Task to complete
Of all the lines below, output only those starting at the one with "r2SCAN+rVV10 predicts that Ta3Sb4" and ending at the one with "r²SCAN gives Ba2K2SCl4", both ends included, exactly as written.

Source material
============================================================
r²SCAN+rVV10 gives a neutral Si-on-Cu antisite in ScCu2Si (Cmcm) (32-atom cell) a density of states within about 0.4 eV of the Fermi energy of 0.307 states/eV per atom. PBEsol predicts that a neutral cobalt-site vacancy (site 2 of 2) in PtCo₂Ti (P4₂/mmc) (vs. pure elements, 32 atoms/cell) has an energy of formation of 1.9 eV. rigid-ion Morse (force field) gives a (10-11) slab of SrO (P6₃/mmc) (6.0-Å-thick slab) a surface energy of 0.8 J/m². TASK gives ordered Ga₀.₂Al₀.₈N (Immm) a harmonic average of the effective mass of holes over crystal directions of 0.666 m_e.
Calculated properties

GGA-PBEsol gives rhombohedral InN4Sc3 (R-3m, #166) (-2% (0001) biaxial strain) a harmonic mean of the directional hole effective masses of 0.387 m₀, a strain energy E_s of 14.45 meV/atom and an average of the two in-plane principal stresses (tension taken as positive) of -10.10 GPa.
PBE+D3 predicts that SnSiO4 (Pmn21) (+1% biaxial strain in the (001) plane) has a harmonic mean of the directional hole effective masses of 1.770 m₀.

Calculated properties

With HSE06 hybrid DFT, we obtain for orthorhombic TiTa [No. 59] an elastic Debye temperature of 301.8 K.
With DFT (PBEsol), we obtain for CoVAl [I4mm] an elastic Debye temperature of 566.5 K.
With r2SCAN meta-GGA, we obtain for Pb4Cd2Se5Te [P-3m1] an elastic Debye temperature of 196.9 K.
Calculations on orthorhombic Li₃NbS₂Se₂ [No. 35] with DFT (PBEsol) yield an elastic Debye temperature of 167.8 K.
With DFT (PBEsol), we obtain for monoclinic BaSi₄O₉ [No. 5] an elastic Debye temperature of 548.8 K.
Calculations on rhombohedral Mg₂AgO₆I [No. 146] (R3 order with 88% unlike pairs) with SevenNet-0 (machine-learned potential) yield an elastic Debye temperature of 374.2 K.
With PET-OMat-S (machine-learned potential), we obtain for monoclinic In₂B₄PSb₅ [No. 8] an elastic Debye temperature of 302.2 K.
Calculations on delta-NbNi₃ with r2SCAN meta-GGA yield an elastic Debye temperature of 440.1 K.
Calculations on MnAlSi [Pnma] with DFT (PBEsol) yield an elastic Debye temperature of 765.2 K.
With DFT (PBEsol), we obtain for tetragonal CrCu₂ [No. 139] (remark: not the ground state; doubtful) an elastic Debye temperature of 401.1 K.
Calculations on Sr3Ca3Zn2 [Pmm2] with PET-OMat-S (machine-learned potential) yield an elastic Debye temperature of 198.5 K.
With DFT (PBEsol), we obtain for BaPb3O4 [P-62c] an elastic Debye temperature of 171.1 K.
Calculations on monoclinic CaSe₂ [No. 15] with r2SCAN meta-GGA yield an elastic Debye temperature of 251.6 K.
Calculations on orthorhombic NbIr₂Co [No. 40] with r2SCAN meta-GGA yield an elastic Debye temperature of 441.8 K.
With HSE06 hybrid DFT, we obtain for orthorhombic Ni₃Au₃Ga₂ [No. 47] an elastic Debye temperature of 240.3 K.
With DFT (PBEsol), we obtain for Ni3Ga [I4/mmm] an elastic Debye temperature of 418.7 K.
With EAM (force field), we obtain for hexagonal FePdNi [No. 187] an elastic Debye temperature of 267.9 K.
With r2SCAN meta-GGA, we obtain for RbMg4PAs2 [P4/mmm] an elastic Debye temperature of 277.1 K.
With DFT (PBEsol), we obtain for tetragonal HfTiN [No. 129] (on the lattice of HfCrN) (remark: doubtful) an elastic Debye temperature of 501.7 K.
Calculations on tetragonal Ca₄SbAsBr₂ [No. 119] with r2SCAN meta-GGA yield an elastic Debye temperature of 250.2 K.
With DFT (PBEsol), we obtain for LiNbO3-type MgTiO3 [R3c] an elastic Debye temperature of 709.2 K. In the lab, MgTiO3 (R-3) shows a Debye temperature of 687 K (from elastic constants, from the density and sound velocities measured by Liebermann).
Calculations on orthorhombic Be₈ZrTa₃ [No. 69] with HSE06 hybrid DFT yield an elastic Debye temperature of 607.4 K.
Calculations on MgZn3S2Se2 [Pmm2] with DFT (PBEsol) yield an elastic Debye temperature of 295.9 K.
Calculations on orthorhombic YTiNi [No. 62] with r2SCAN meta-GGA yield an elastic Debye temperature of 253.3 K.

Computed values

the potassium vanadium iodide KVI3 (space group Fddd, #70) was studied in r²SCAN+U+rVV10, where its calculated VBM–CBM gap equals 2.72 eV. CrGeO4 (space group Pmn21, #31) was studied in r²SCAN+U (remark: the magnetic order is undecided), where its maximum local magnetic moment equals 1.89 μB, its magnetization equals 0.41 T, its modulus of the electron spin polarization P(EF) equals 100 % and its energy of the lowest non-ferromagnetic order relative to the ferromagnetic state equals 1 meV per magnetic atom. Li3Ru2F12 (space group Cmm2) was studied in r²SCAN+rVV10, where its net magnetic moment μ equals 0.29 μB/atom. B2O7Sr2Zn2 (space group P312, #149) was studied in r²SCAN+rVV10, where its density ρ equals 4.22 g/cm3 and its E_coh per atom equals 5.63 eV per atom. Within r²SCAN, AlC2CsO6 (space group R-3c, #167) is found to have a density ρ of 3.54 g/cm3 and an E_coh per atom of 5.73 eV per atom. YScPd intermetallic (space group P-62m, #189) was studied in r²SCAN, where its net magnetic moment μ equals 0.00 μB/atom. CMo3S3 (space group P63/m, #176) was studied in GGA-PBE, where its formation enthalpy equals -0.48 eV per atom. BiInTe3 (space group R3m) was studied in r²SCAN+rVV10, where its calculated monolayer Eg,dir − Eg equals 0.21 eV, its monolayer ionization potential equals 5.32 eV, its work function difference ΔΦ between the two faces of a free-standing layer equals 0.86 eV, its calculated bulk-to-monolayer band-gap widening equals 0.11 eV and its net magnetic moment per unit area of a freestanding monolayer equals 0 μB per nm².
============================================================
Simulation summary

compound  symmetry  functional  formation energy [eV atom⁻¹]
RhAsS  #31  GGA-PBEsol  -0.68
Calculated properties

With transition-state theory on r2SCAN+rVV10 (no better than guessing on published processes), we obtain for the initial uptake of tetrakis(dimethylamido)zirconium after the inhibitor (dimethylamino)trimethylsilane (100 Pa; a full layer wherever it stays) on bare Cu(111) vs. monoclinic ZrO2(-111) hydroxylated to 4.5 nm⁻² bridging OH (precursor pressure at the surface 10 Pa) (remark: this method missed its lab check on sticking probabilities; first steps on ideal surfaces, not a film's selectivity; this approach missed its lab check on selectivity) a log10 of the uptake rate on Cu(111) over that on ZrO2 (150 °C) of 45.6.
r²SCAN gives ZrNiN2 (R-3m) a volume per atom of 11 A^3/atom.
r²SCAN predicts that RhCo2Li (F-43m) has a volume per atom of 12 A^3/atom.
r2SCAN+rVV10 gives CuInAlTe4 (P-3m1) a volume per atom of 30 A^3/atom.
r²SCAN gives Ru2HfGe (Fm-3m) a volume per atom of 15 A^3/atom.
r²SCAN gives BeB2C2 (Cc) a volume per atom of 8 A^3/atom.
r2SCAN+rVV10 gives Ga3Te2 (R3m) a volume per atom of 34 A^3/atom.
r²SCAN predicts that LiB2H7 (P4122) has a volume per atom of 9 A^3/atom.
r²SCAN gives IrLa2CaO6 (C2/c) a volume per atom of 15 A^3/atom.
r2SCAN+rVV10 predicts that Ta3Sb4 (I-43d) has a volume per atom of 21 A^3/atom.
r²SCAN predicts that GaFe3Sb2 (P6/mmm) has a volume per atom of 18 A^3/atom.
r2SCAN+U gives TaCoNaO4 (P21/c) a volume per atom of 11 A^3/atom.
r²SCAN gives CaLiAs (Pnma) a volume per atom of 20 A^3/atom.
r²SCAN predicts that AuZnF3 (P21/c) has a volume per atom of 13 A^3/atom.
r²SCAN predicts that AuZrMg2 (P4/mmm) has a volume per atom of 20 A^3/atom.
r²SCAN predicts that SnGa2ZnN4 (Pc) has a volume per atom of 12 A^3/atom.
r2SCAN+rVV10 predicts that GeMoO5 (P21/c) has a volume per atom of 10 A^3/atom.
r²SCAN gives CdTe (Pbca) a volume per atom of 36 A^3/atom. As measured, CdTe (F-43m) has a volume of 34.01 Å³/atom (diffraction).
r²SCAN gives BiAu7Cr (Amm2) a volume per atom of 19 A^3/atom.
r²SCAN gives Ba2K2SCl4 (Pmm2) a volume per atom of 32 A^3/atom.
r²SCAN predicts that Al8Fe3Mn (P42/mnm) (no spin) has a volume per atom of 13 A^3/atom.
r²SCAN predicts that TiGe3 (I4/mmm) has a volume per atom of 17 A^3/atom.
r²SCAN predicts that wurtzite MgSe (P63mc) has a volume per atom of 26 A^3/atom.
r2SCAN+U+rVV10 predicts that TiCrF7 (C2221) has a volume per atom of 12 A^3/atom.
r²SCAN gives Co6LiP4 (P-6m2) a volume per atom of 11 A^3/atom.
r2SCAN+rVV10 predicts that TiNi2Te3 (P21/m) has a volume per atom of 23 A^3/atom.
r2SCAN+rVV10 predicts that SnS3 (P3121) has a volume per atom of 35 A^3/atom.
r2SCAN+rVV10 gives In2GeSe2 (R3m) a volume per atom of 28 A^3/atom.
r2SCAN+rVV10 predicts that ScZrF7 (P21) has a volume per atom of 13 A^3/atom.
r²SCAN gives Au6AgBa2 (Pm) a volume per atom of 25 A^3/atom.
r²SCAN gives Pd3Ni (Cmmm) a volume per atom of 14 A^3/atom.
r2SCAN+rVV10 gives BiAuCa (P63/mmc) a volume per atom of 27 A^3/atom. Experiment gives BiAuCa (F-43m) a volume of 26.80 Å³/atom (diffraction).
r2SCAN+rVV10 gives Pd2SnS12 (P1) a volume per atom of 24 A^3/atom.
============================================================
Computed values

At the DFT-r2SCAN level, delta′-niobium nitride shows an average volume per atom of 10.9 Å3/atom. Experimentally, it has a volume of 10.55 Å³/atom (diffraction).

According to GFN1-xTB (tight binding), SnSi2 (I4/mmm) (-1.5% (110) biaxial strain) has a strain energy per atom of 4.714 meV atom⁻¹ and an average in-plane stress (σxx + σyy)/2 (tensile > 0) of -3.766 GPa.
============================================================
Task output
r2SCAN+rVV10 predicts that Ta3Sb4 (I-43d) has a volume per atom of 21 A^3/atom.
r²SCAN predicts that GaFe3Sb2 (P6/mmm) has a volume per atom of 18 A^3/atom.
r2SCAN+U gives TaCoNaO4 (P21/c) a volume per atom of 11 A^3/atom.
r²SCAN gives CaLiAs (Pnma) a volume per atom of 20 A^3/atom.
r²SCAN predicts that AuZnF3 (P21/c) has a volume per atom of 13 A^3/atom.
r²SCAN predicts that AuZrMg2 (P4/mmm) has a volume per atom of 20 A^3/atom.
r²SCAN predicts that SnGa2ZnN4 (Pc) has a volume per atom of 12 A^3/atom.
r2SCAN+rVV10 predicts that GeMoO5 (P21/c) has a volume per atom of 10 A^3/atom.
r²SCAN gives CdTe (Pbca) a volume per atom of 36 A^3/atom. As measured, CdTe (F-43m) has a volume of 34.01 Å³/atom (diffraction).
r²SCAN gives BiAu7Cr (Amm2) a volume per atom of 19 A^3/atom.
r²SCAN gives Ba2K2SCl4 (Pmm2) a volume per atom of 32 A^3/atom.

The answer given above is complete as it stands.